#### [Task goal]
According to the document segment on obtaining a PLMN code, which unit receives the information on the PLMN code that the TD-LTE communication processing unit 127 b outputs?

━━━ Document segment ━━━

A processing procedure through which the UMTS communication processing unit 127 a obtains a PLMN code through a UMTS wireless communication will now be described. FIG. 6 is a flowchart illustrating the processing procedure for obtaining a PLMN code through a UMTS wireless communication. As illustrated in FIG. 6, the UMTS communication processing unit 127 a carries out synchronization processing on the primary SCH and on the secondary SCH to thus extract a scrambling group (step S51). The UMTS communication processing unit 127 a then demodulates the P-CCPCH to obtain a BCCH signal (step S52) and obtains a PLMN code from the MIB of the BCCH signal (step S53).
The TD-LTE communication processing unit 127 b cooperates with the TD-LTE device 110B to establish a wireless communication through the TD-LTE system. The TD-LTE communication processing unit 127 b synchronizes TD-LTE wireless reception to obtain a PLMN code. The TD-LTE communication processing unit 127 b outputs information on the PLMN code to the determination unit 127 c.

━━━ Entries supplied ━━━

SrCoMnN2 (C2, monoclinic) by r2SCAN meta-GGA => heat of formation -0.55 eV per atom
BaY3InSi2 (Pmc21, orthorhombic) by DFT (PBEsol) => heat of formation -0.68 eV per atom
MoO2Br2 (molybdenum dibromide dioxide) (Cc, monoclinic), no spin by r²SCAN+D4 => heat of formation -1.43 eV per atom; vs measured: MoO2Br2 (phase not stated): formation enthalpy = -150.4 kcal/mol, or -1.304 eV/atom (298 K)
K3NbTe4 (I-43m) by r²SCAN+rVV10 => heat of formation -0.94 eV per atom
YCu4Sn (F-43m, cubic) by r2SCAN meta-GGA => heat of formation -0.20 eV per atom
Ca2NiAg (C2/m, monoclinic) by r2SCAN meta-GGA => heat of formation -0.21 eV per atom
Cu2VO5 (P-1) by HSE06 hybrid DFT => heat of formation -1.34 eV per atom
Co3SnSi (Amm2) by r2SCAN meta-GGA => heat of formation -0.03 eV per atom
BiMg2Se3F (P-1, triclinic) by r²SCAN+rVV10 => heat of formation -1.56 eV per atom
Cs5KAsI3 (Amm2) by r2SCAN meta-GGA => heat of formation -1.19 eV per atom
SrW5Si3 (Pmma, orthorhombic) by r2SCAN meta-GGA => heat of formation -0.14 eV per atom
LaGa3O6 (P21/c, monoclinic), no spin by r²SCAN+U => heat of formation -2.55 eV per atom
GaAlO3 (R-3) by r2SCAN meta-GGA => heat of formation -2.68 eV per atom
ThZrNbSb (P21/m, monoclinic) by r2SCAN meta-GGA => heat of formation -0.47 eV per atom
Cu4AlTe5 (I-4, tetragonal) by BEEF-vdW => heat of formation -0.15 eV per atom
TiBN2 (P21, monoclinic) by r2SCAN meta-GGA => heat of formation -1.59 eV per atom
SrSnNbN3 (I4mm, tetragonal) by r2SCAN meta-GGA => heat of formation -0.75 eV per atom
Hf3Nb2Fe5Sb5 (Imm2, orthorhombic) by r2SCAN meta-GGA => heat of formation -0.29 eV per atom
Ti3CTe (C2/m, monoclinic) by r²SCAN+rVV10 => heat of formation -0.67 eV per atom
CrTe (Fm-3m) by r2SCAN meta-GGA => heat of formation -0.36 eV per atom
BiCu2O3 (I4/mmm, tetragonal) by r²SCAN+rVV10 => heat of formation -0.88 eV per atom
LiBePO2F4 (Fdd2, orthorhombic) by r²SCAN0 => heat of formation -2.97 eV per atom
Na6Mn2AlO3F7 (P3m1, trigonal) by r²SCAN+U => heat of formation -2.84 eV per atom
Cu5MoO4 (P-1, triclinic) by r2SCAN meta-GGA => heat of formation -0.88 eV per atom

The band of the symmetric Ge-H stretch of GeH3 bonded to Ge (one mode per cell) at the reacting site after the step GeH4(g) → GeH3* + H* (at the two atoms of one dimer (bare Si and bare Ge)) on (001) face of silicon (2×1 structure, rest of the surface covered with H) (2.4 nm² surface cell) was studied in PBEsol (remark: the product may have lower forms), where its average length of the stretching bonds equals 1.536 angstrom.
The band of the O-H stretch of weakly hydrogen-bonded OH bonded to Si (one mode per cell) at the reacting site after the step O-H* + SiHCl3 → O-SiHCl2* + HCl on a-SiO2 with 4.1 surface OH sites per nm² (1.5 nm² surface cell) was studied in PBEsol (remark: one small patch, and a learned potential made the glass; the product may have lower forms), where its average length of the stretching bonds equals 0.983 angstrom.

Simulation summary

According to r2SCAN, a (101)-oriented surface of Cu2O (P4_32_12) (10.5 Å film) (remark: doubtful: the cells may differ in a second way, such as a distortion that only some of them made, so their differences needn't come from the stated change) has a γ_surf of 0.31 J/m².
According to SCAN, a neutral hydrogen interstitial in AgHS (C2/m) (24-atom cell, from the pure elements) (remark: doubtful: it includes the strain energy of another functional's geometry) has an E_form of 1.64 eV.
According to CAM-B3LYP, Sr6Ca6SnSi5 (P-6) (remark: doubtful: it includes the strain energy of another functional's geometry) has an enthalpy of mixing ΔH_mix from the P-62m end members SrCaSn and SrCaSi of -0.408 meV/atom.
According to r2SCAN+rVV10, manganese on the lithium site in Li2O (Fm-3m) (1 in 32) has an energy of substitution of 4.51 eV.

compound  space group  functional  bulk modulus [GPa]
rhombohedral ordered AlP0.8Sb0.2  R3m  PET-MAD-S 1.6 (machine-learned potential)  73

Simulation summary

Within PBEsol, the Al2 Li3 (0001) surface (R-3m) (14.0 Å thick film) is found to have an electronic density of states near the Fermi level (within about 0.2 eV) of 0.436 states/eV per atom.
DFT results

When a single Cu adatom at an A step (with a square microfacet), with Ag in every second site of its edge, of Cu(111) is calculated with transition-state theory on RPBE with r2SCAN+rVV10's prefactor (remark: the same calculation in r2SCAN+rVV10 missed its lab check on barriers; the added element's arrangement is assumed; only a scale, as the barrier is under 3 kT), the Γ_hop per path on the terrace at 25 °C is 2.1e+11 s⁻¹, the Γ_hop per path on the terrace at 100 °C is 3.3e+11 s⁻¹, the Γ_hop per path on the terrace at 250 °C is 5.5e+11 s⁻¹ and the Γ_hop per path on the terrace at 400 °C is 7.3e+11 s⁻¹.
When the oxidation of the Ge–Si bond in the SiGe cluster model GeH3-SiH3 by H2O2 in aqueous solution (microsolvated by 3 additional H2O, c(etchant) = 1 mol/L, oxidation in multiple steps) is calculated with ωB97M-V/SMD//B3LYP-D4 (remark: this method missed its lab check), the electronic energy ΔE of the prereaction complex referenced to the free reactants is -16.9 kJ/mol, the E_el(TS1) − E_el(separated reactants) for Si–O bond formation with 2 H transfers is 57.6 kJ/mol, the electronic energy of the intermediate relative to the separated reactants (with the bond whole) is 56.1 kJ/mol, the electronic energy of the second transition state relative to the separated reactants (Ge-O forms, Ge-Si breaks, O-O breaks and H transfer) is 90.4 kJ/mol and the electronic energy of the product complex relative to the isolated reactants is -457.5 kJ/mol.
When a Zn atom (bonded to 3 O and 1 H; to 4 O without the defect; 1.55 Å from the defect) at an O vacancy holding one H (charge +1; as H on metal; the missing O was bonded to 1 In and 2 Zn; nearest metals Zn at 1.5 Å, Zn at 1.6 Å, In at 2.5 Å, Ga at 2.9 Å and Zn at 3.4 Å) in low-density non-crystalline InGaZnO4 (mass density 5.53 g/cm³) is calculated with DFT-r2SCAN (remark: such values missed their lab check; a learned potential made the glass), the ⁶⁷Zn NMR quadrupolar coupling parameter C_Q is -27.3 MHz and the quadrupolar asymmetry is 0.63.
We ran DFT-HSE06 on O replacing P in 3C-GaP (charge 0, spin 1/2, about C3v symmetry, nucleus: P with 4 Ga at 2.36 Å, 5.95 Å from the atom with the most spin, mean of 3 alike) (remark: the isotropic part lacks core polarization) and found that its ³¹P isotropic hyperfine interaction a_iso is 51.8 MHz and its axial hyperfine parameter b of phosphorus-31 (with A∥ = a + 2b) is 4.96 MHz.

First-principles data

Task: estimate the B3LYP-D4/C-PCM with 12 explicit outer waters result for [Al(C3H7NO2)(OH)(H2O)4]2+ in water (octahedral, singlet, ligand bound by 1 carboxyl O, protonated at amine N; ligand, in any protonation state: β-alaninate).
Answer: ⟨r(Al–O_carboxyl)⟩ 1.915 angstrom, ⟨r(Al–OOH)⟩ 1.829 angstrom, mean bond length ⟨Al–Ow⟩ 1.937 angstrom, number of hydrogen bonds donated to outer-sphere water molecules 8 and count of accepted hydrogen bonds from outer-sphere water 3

━━━

#### [Task result]
The determination unit 127 c.